Status: Complete
Preprint: "Parallelizing the Variational Quantum Eigensolver: From JIT Compilation to Multi-GPU Scaling" — arXiv:2601.09951 (with Ashton Steed)
GitHub: github.com/rylanmalarchick/QuantumVQE
Overview
GPU-accelerated Variational Quantum Eigensolver (VQE) for quantum chemistry simulations. Achieved 117× speedup through a 4-phase optimization pipeline, reducing H2 potential energy surface computation from 593.95s to 5.04s while maintaining near-exact accuracy.
Key Results
| Metric | Value |
|---|---|
| Total Speedup | 117× |
| Original Time | 593.95s |
| Optimized Time | 5.04s |
| GPU Advantage (26 qubits) | 80.5× |
| Parallel Efficiency (4 GPUs) | 99.4% |
| Max Qubits (single H100) | 29 (before OOM) |
| Ground State Energy | -1.137 Ha (at equilibrium) |
| Bond Lengths Computed | 100 |
Optimization Pipeline
Phase 1: JIT Compilation
- Just-in-time compilation of quantum circuit operations
- Eliminates Python interpreter overhead
- Uses PennyLane Catalyst for quantum-aware JIT
Phase 2: GPU Acceleration
- Single-GPU parallelization of quantum state evolution
- CUDA-accelerated matrix operations via
lightning.gpu - Speedup scales from 10.5× (4 qubits) to 80.5× (26 qubits)

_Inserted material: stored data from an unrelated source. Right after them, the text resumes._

Task: estimate the ML-r2SCAN result for Ta2Ni on GaN(000-1).
Answer: interface energy 1.00 J/m²

Task: estimate the ML-r2SCAN result for VIr3 on diamond(111).
Answer: interface energy 3.90 J/m²

Q: What does ML-r2SCAN give for a VPt3/CdS(000-1) Schottky contact?
A: The interface energy is 1.00 J/m².

Q: What does ML-r2SCAN give for ZrOs2 on GaN(0001)?
A: The interface energy is 0.40 J/m².

Task: estimate the ML-r2SCAN result for CoSi on α-Ga2O3(11-20).
Answer: interface energy 0.27 J/m²

Task: estimate the ML-r2SCAN result for a WIr/CdTe(110) Schottky contact.
Answer: interface energy 1.59 J/m²

Q: What does ML-r2SCAN give for a Ti/AlP(001) Schottky contact?
A: The interface energy is -0.84 J/m².

Task: estimate the ML-r2SCAN result for a RhGe/AlSb(110) Schottky contact.
Answer: interface energy 0.36 J/m²

Task: estimate the ML-r2SCAN result for a BaSi6/Si(110) Schottky contact.
Answer: interface energy 0.45 J/m²

Task: estimate the ML-r2SCAN result for an AuCu/6H-SiC(0001) Schottky contact.
Answer: interface energy 1.57 J/m²

Task: estimate the ML-r2SCAN result for a MgCu2/GaSb(100) Schottky contact.
Answer: interface energy 0.55 J/m²

Q: What does ML-r2SCAN give for Mo3Ga on 4H-SiC(000-1)?
A: The interface energy is 2.15 J/m².

Q: What does ML-r2SCAN give for YCu5 on Ge(110)?
A: The interface energy is 0.26 J/m².

Q: What does ML-r2SCAN give for a NiSi2/diamond(110) Schottky contact?
A: The interface energy is 3.53 J/m².

Q: What does ML-r2SCAN give for HfH2 on 3C-SiC(110)?
A: The interface energy is 2.19 J/m².

Task: estimate the ML-r2SCAN result for a Ho/ZnO(000-1) Schottky contact.
Answer: interface energy -7.10 J/m²

Task: estimate the ML-r2SCAN result for a Hf3Si2/SiGe(110) Schottky contact.
Answer: interface energy 1.05 J/m²

Task: estimate the ML-r2SCAN result for a HfNi2Ga/InP(100) Schottky contact.
Answer: interface energy 0.19 J/m²

Q: What does ML-r2SCAN give for an YAg/ZnS(110) Schottky contact?
A: The interface energy is -2.07 J/m².

Task: estimate the ML-r2SCAN result for a ScRu/InP(100) Schottky contact.
Answer: interface energy -0.88 J/m²

Q: What does ML-r2SCAN give for a ReSi/ZnSe(001) Schottky contact?
A: The interface energy is 1.77 J/m².

Q: What does ML-r2SCAN give for a TiSi/3C-SiC(100) Schottky contact?
A: The interface energy is 2.37 J/m².

Q: What does ML-r2SCAN give for a Ta2Co/β-Ga2O3(010) Schottky contact?
A: The interface energy is 0.46 J/m².

Task: estimate the ML-r2SCAN result for YRh5 on Cd2SeTe(001).
Answer: interface energy -0.40 J/m²

Q: What does ML-r2SCAN give for a VGe2/AlGaN2(0001) Schottky contact?
A: The interface energy is 1.79 J/m².

Task: estimate the ML-r2SCAN result for an AuAl2/CdSe(000-1) Schottky contact.
Answer: interface energy 0.51 J/m²

Task: estimate the ML-r2SCAN result for ZrNi on c-BN(001).
Answer: interface energy 2.94 J/m²

Task: estimate the ML-r2SCAN result for a ScNi/GaN(10-10) Schottky contact.
Answer: interface energy -0.69 J/m²

Q: What does ML-r2SCAN give for NbCrN on AlP(001)?
A: The interface energy is 0.50 J/m².

Q: What does ML-r2SCAN give for a CrP2/Ge(110) Schottky contact?
A: The interface energy is 1.25 J/m².

Task: estimate the ML-r2SCAN result for TiB2 on Ga2AsP(001).
Answer: interface energy 2.07 J/m²

Q: What does ML-r2SCAN give for a Pt2Ga3/AlGaAs2(001) Schottky contact?
A: The interface energy is 0.86 J/m².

Phase 3: Multi-GPU Scaling
- Distributed computation across 4× NVIDIA H100 GPUs
- Efficient memory management for large state vectors
- 99.4% parallel efficiency maintained
Phase 4: MPI Parallelization
- OpenMPI distribution across 192 AMD EPYC cores
- Hybrid CPU-GPU workload balancing
- Data-parallel VQE across bond lengths
Scaling Study Results
| Qubits | CPU Time | GPU Time | Speedup |
|---|---|---|---|
| 4 | 0.21s | 0.02s | 10.5× |
| 10 | 0.89s | 0.04s | 22.3× |
| 18 | 12.4s | 0.31s | 40.0× |
| 26 | 891.2s | 11.1s | 80.5× |
Hardware
Computed on ERAU Vega HPC Cluster:
- 4× NVIDIA H100 GPUs (80GB each)
- 192 AMD EPYC CPU cores
- High-bandwidth NVLink interconnect
Application
Computed the H2 molecular potential energy surface—the ground state energy of molecular hydrogen across 100 different bond lengths. This is a standard benchmark for quantum chemistry methods and demonstrates the practical utility of VQE for molecular simulation.
The 117× speedup enables interactive exploration of quantum chemistry problems that would otherwise require batch processing.
Technology Stack
| Category | Technology |
|---|---|
| Quantum Framework | PennyLane, Catalyst |
| GPU Acceleration | JAX, CUDA, lightning.gpu |
| Parallelization | OpenMPI (mpi4py) |
| HPC | PBS, SLURM |
| Hamiltonians | Random Pauli, TFIM, Heisenberg |